In 1777453 Alberta Ltd. v. Got Mold Disaster Recovery Services Inc.[1] (“Got Mold”), a claim was brought by 1777453 Alberta Ltd. (the “Franchisee”) for damages against Got Mold Disaster Recovery Services Inc. (the “Franchisor”) in relation to the cancellation of a franchise agreement (the “Agreement”) made between the two parties. Under the Alberta Franchises Act,[2] (the “Franchises Act”), if a franchisor fails to give its franchisee a franchise disclosure document in a timely manner, the franchisee may cancel the franchise agreement and claim any net losses it incurred in acquiring, setting up and operating the franchise business.

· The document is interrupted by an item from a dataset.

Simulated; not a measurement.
{"material": "amorphous SiO₂/largely crystalline HfO₂ with an oxide layer of 75% B and 25% Tm", "family": "dipole layers between amorphous silica and largely crystalline hafnia", "design": {"dopant": "Tm", "codopant": "B", "share": 75}, "added_cations_1e14_per_cm2": {"B": 5.44, "Tm": 1.81}, "method": "Learned potentials made this structure. NEP89 quenched the two films, and PET-MAD relaxed them, and then, with every mass set to 25 u, melted the middle of the stack at 5000 K, held it at 3200 K for 4.5 ps, cooled it to 1400 K in 9 ps and then to 100 K, and relaxed it. r²SCAN in our DFT code at 500 eV (PAW, Γ point, dipole correction) then relaxed it for up to 12 steps, towards 0.12 eV/Å. Atoms tagged 0 stayed where the potentials put them, and those tagged 2 moved as one body. The undoped stacks' and crystalline oxides' values were calculated beforehand in our DFT code, with the same PAW files. A threshold shift is the vacuum step of a blank, which is the same stack with a layer of HfO₂, less this stack's. The learned potential is poor for open 4f shells, so it melted Lu in place of Tm, and only the DFT relaxation tells the two apart. There Tm is trivalent, with its 4f electrons held in the core, so their levels are left out of the gap.", "check_against_measurements": "This method missed its check: for six elements, differences between mean shifts were 0.32 V off, where 0.25 was allowed and predicting no change gives 0.44. That supports a large change's direction, and not its size. The other quantities are unchecked. No measured shift was compared for B. No measured shift was compared for Tm.", "limits": "There is no silicon channel, gate metal or fixed charge, and the layer was put at the interface by hand. The potentials have no explicit long-range electrostatics. PET-MAD's energies favour large dipoles more than r²SCAN's do, so it probably exaggerates differences between layers. The slab's free faces can set its gap. The melt's height is fixed by an assumed volume for each oxide, which the added thickness mostly repeats.", "note": "This is one small glass. Its step scatters from glass to glass by 0.6 to 1.2 V, depending on the layer, so only the mean of many is a prediction. A state's shares are as our DFT code divides it among the atoms, and another division would give other shares.", "caution": "Some of these results are doubtful; see the notes after them.", "zero_of_the_shifts": "The blank only adds HfO₂ to HfO₂, which should shift nothing, yet its vacuum step lies 0.26 ± 0.05 V from that of the stack with no layer, for an unknown cause. So the zero of these shifts is unsure by about that much, and those from the blank were mostly more negative than the measured ones. This layer's mean shift is negative from the blank and positive from the stack with no layer, so the calculation doesn't show which way it moves a threshold.", "threshold_shift_of_all_cells_V": {"mean": -0.228, "standard_error": 0.086, "cells": 127, "mean_from_the_stack_with_no_layer": 0.036}, "r2SCAN": {"vacuum_step_hafnia_less_silica_eV": -2.169, "slab_gap_eV": 3.464, "highest_filled_state_shares": {"O": 0.94, "Si": 0.02, "Hf": 0.0, "B": 0.03, "Tm": 0.02}, "lowest_empty_state_shares": {"O": 0.39, "Si": 0.0, "Hf": 0.61, "B": 0.0, "Tm": 0.0}, "threshold_shift_V": 0.625, "largest_force_left_eV_per_angstrom": 0.09, "dopants": {"B": {"effective_coordination_number": 2.95, "oxygen_bond_angstrom": 1.368, "share_of_its_oxygens_on_Si": 0.47, "share_of_its_oxygens_on_Hf": 0.2}, "Tm": {"effective_coordination_number": 5.11, "oxygen_bond_angstrom": 2.208, "share_of_its_oxygens_on_Si": 0.7, "share_of_its_oxygens_on_Hf": 0.2}}, "Si_O_Si_bridges": 39, "oxygens_on_one_Si": 18, "O_O_bonds": 0}, "structure_from_the_learned_potentials": {"cell_angstrom": [10.5, 10.5, 29.0], "elements": "O Si Si Si O O O Si O O O O O O O Si O O Si Si O O Si O O Si O O Si O Si O Si O Si O O O Si O O O O O Si Si O O O Si O O O O Si O O Si O O O O O Si O Si O Si Si Si O O O O O Hf O Hf O O Hf Hf Hf Hf Hf O O O Hf O O O O Hf O Hf O O O O O O O O O O O O O Hf O Hf Hf O Hf Hf O O O O Hf Hf O O O Hf O O Hf O Hf Hf Hf O O O Hf O O O O Hf O O O O B O O B Tm O O O Tm O O O B O O B B B", "tags": "11101010011010101100010010001110100001111110111101101010100001010011101011112111111121212122222122121222122212212221111121112221112222112212212111111111111111111111", "positions_angstrom": [[10.182, 4.9, 10.287], [6.89, 9.981, 10.475], [5.188, 8.875, 12.885], [6.634, 8.382, 7.658], [6.719, 0.365, 14.863], [3.826, 2.789, 8.973], [5.589, 1.937, 13.117], [9.465, 2.589, 8.425], [0.504, 2.255, 7.962], [8.146, 7.187, 13.862], [6.285, 9.22, 11.768], [0.215, 10.23, 7.919], [8.467, 10.199, 10.794], [9.564, 5.928, 6.238], [6.136, 0.934, 10.539], [0.152, 10.073, 6.284], [9.815, 3.613, 12.602], [6.089, 6.106, 11.404], [8.408, 1.641, 5.989], [4.251, 2.934, 7.433], [5.741, 6.997, 7.66], [4.514, 10.146, 13.622], [5.97, 5.375, 7.58], [7.142, 5.053, 6.517], [5.58, 3.476, 11.069], [5.689, 0.572, 6.251], [8.088, 7.968, 7.114], [10.138, 7.206, 8.549], [9.363, 3.732, 11.047], [1.577, 5.52, 12.606], [6.473, 4.726, 10.631], [8.391, 1.663, 7.624], [2.804, 2.394, 10.217], [6.766, 9.087, 9.1], [2.854, 0.858, 6.296], [1.548, 0.157, 5.624], [4.211, 0.313, 5.581], [1.627, 1.239, 10.04], [10.468, 6.526, 10.002], [3.72, 5.516, 10.995], [3.735, 1.715, 11.343], [0.084, 7.693, 14.292], [1.995, 3.699, 10.677], [4.683, 4.481, 7.134], [9.106, 8.108, 14.866], [4.609, 6.29, 12.059], [5.934, 8.065, 14.081], [9.313, 2.447, 10.045], [3.076, 2.492, 6.371], [3.177, 2.531, 16.097], [9.81, 7.162, 11.306], [6.43, 4.784, 9.016], [1.59, 6.392, 10.047], [9.149, 4.119, 8.029], [5.941, 6.367, 16.913], [2.651, 0.53, 7.907], [4.17, 7.858, 12.172], [9.586, 7.378, 7.015], [9.504, 0.503, 5.59], [8.792, 3.213, 5.59], [6.974, 1.133, 5.4], [10.007, 5.277, 17.534], [6.045, 9.573, 6.745], [5.282, 0.907, 14.314], [5.433, 1.809, 7.287], [8.686, 4.574, 6.535], [7.918, 4.414, 11.222], [5.318, 1.968, 11.509], [2.134, 5.27, 11.103], [1.196, 0.878, 8.54], [8.24, 0.603, 13.002], [10.424, 8.464, 6.118], [6.956, 5.348, 17.712], [2.433, 7.5, 14.585], [1.538, 2.642, 19.851], [8.562, 6.739, 18.088], [10.227, 1.281, 21.785], [3.412, 3.997, 19.482], [4.889, 7.945, 19.98], [8.579, 5.297, 19.642], [5.144, 1.335, 18.31], [10.218, 4.04, 19.427], [10.384, 9.171, 19.536], [6.471, 9.002, 19.402], [6.727, 5.06, 23.173], [1.708, 5.134, 19.267], [4.979, 9.012, 23.538], [4.965, 2.55, 19.926], [4.979, 7.644, 22.067], [3.688, 3.01, 17.634], [3.223, 3.81, 21.587], [6.727, 6.528, 21.779], [10.231, 3.81, 21.59], [10.227, 5.059, 23.176], [3.225, 1.281, 21.782], [8.455, 1.603, 17.721], [4.974, 3.763, 23.538], [1.48, 9.009, 23.539], [1.472, 10.381, 19.761], [10.226, 6.529, 21.783], [3.25, 0.516, 18.132], [1.479, 3.762, 23.55], [1.476, 0.952, 23.6], [8.477, 0.955, 23.599], [4.456, 1.525, 15.621], [8.474, 6.207, 23.597], [6.734, 3.808, 21.59], [4.978, 0.953, 23.592], [4.998, 5.082, 19.532], [4.978, 2.394, 22.066], [6.735, 9.057, 21.584], [1.288, 1.323, 18.292], [1.476, 7.644, 22.065], [1.476, 6.205, 23.597], [8.478, 7.646, 22.065], [1.697, 6.842, 18.161], [1.713, 1.864, 16.321], [6.487, 7.709, 17.75], [10.251, 2.719, 17.971], [1.541, 7.878, 20.01], [10.227, 10.306, 23.17], [3.268, 9.353, 19.483], [1.506, 5.751, 16.413], [4.518, 5.651, 13.532], [3.229, 6.53, 21.783], [6.73, 10.309, 23.169], [10.229, 9.058, 21.583], [6.947, 0.143, 18.15], [6.79, 4.114, 19.423], [8.417, 8.171, 19.723], [1.476, 2.396, 22.074], [8.479, 2.398, 22.072], [3.226, 10.305, 23.169], [8.482, 3.764, 23.549], [8.513, 2.71, 19.861], [10.443, 7.774, 18.127], [3.226, 5.058, 23.174], [6.731, 1.28, 21.78], [8.77, 9.667, 14.799], [4.979, 6.206, 23.6], [8.481, 9.012, 23.54], [3.254, 5.742, 15.015], [3.226, 9.057, 21.582], [3.015, 3.757, 15.101], [8.818, 7.532, 16.303], [8.822, 1.829, 15.856], [7.919, 0.104, 14.245], [6.606, 6.284, 15.424], [5.042, 10.414, 19.74], [1.416, 8.254, 14.18], [10.282, 2.635, 14.593], [10.288, 10.059, 12.248], [10.259, 4.773, 15.136], [1.554, 9.499, 13.718], [10.043, 5.86, 12.962], [0.826, 1.224, 13.595], [9.95, 0.196, 18.275], [4.379, 6.053, 16.69], [6.848, 7.138, 14.416], [6.691, 2.715, 17.939], [3.005, 8.217, 17.882], [0.217, 5.235, 16.31], [0.714, 10.473, 13.199], [9.028, 10.46, 12.01]]}, "structure_after_r2SCAN": {"cell_angstrom": [10.5, 10.5, 29.0], "elements": "O Si Si Si O O O Si O O O O O O O Si O O Si Si O O Si O O Si O O Si O Si O Si O Si O O O Si O O O O O Si Si O O O Si O O O O Si O O Si O O O O O Si O Si O Si Si Si O O O O O Hf O Hf O O Hf Hf Hf Hf Hf O O O Hf O O O O Hf O Hf O O O O O O O O O O O O O Hf O Hf Hf O Hf Hf O O O O Hf Hf O O O Hf O O Hf O Hf Hf Hf O O O Hf O O O O Hf O O O O B O O B Tm O O O Tm O O O B O O B B B", "tags": "11101010011010101100010010001110100001111110111101101010100001010011101011112111111121212122222122121222122212212221111121112221112222112212212111111111111111111111", "positions_angstrom": [[10.187, 4.935, 10.345], [7.028, 10.044, 10.393], [5.443, 8.876, 12.824], [6.634, 8.382, 7.658], [7.062, 0.361, 14.679], [3.826, 2.789, 8.973], [5.81, 1.906, 12.983], [9.465, 2.589, 8.425], [0.504, 2.255, 7.962], [8.425, 7.173, 13.624], [6.54, 9.335, 11.76], [0.215, 10.23, 7.919], [8.621, 10.25, 10.598], [9.564, 5.928, 6.238], [6.269, 0.996, 10.417], [0.152, 10.073, 6.284], [10.042, 3.545, 12.516], [6.315, 6.158, 11.261], [8.408, 1.641, 5.989], [4.251, 2.934, 7.433], [5.741, 6.997, 7.66], [4.762, 10.102, 13.615], [5.97, 5.375, 7.58], [7.142, 5.053, 6.517], [5.557, 3.525, 11.046], [5.689, 0.572, 6.251], [8.088, 7.968, 7.114], [10.138, 7.206, 8.549], [9.438, 3.677, 11.036], [1.89, 5.569, 12.571], [6.564, 4.688, 10.605], [8.391, 1.663, 7.624], [2.867, 2.354, 10.232], [6.766, 9.087, 9.1], [2.854, 0.858, 6.296], [1.548, 0.157, 5.624], [4.211, 0.313, 5.581], [1.647, 1.26, 10.038], [10.564, 6.53, 9.962], [3.898, 5.667, 10.767], [3.845, 1.628, 11.292], [0.368, 7.65, 14.141], [2.165, 3.704, 10.753], [4.683, 4.481, 7.134], [9.379, 8.11, 14.618], [4.826, 6.374, 11.85], [6.207, 8.007, 13.96], [9.381, 2.413, 10.031], [3.076, 2.492, 6.371], [3.45, 2.459, 15.795], [10.056, 7.231, 11.288], [6.43, 4.784, 9.016], [1.671, 6.291, 9.93], [9.149, 4.119, 8.029], [6.18, 6.214, 16.558], [2.651, 0.53, 7.907], [4.415, 7.93, 12.034], [9.586, 7.378, 7.015], [9.504, 0.503, 5.59], [8.792, 3.213, 5.59], [6.974, 1.133, 5.4], [10.239, 5.141, 17.23], [6.045, 9.573, 6.745], [5.61, 0.862, 14.173], [5.433, 1.809, 7.287], [8.686, 4.574, 6.535], [7.953, 4.245, 11.256], [5.418, 1.975, 11.407], [2.354, 5.292, 11.02], [1.196, 0.878, 8.54], [8.577, 0.678, 12.812], [10.424, 8.464, 6.118], [7.217, 5.216, 17.372], [2.708, 7.507, 14.453], [1.823, 2.522, 19.502], [8.821, 6.599, 17.753], [10.547, 1.154, 21.407], [3.712, 3.907, 19.135], [5.2, 7.84, 19.62], [8.852, 5.157, 19.32], [5.461, 1.227, 17.906], [10.515, 3.923, 19.057], [10.691, 9.022, 19.144], [6.778, 8.876, 19.009], [7.047, 4.933, 22.795], [2.01, 5.029, 18.918], [5.298, 8.885, 23.16], [5.293, 2.439, 19.538], [5.298, 7.517, 21.689], [3.912, 2.97, 17.308], [3.543, 3.682, 21.209], [7.047, 6.4, 21.401], [10.55, 3.682, 21.212], [10.546, 4.931, 22.798], [3.545, 1.153, 21.404], [8.766, 1.465, 17.346], [5.294, 3.635, 23.16], [1.8, 8.881, 23.161], [1.765, 10.251, 19.404], [10.546, 6.401, 21.405], [3.54, 0.449, 17.813], [1.799, 3.634, 23.172], [1.796, 0.824, 23.222], [8.797, 0.828, 23.221], [4.807, 1.49, 15.489], [8.793, 6.079, 23.219], [7.054, 3.68, 21.212], [5.298, 0.826, 23.214], [5.302, 4.974, 19.185], [5.298, 2.267, 21.688], [7.054, 8.93, 21.206], [1.579, 1.2, 17.962], [1.796, 7.516, 21.686], [1.796, 6.078, 23.219], [8.798, 7.518, 21.687], [2.064, 6.751, 17.81], [2.011, 1.723, 15.974], [6.717, 7.562, 17.396], [10.565, 2.609, 17.582], [1.87, 7.756, 19.639], [10.547, 10.178, 22.792], [3.585, 9.268, 19.117], [1.763, 5.583, 16.129], [4.754, 5.632, 13.27], [3.549, 6.402, 21.405], [7.049, 10.181, 22.791], [10.549, 8.93, 21.205], [7.276, 0.024, 17.784], [7.078, 3.974, 19.053], [8.728, 8.045, 19.35], [1.796, 2.269, 21.696], [8.799, 2.271, 21.694], [3.546, 10.178, 22.791], [8.802, 3.636, 23.17], [8.832, 2.56, 19.483], [10.779, 7.61, 17.759], [3.546, 4.93, 22.796], [7.051, 1.152, 21.401], [9.12, 9.668, 14.536], [5.299, 6.078, 23.222], [8.8, 8.884, 23.162], [3.402, 5.647, 14.642], [3.546, 8.93, 21.204], [3.235, 3.62, 14.734], [9.022, 7.544, 16.049], [9.188, 1.622, 15.477], [8.304, 0.191, 14.075], [6.91, 6.101, 15.096], [5.368, 10.3, 19.332], [1.688, 8.211, 13.952], [10.751, 2.515, 14.362], [10.52, 10.038, 11.932], [10.478, 4.689, 14.872], [1.822, 9.385, 13.334], [10.255, 5.789, 12.83], [1.208, 1.146, 13.21], [10.251, 0.07, 17.927], [4.616, 5.898, 16.314], [7.136, 7.06, 14.184], [7.013, 2.591, 17.543], [3.342, 8.149, 17.518], [0.467, 5.12, 16.035], [1.011, 10.394, 12.83], [9.264, 10.494, 11.782]]}, "notes_on_the_results": {"known_limit": "Where our DFT code holds a lanthanide's 4f shell in the core, it uses pslibrary's PAW files with an added f projector. That projector was set by agreement with VASP, so a repeat in VASP isn't wholly independent. "}, "run_times": ["melt and quench of 2 cells with the learned potential PET-MAD, 64 runs (164 atoms): 2,099 to 4,952 s each on 4 vCPUs (AMD EPYC, Intel Xeon).", "r²SCAN relaxation in our DFT code, 128 runs (164 atoms): 104 to 811 s each on 16 vCPUs (AMD EPYC, Intel Xeon).", "HSE06 single point in our DFT code, 4 runs (164 atoms): 453 to 1,046 s each on 16 vCPUs (AMD EPYC, Intel Xeon)."]}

In Got Mold, the Franchisor failed to give proper disclosure in a timely matter, triggering the net loss damages provision of the Franchises Act. The Franchisee had continued to operate its business after cancellation of the Agreement, and the key issue was whether the calculation of net losses should deduct future profits earned by the Franchisee using the assets of the business, which is no longer part of the franchise, after cancellation of the Agreement.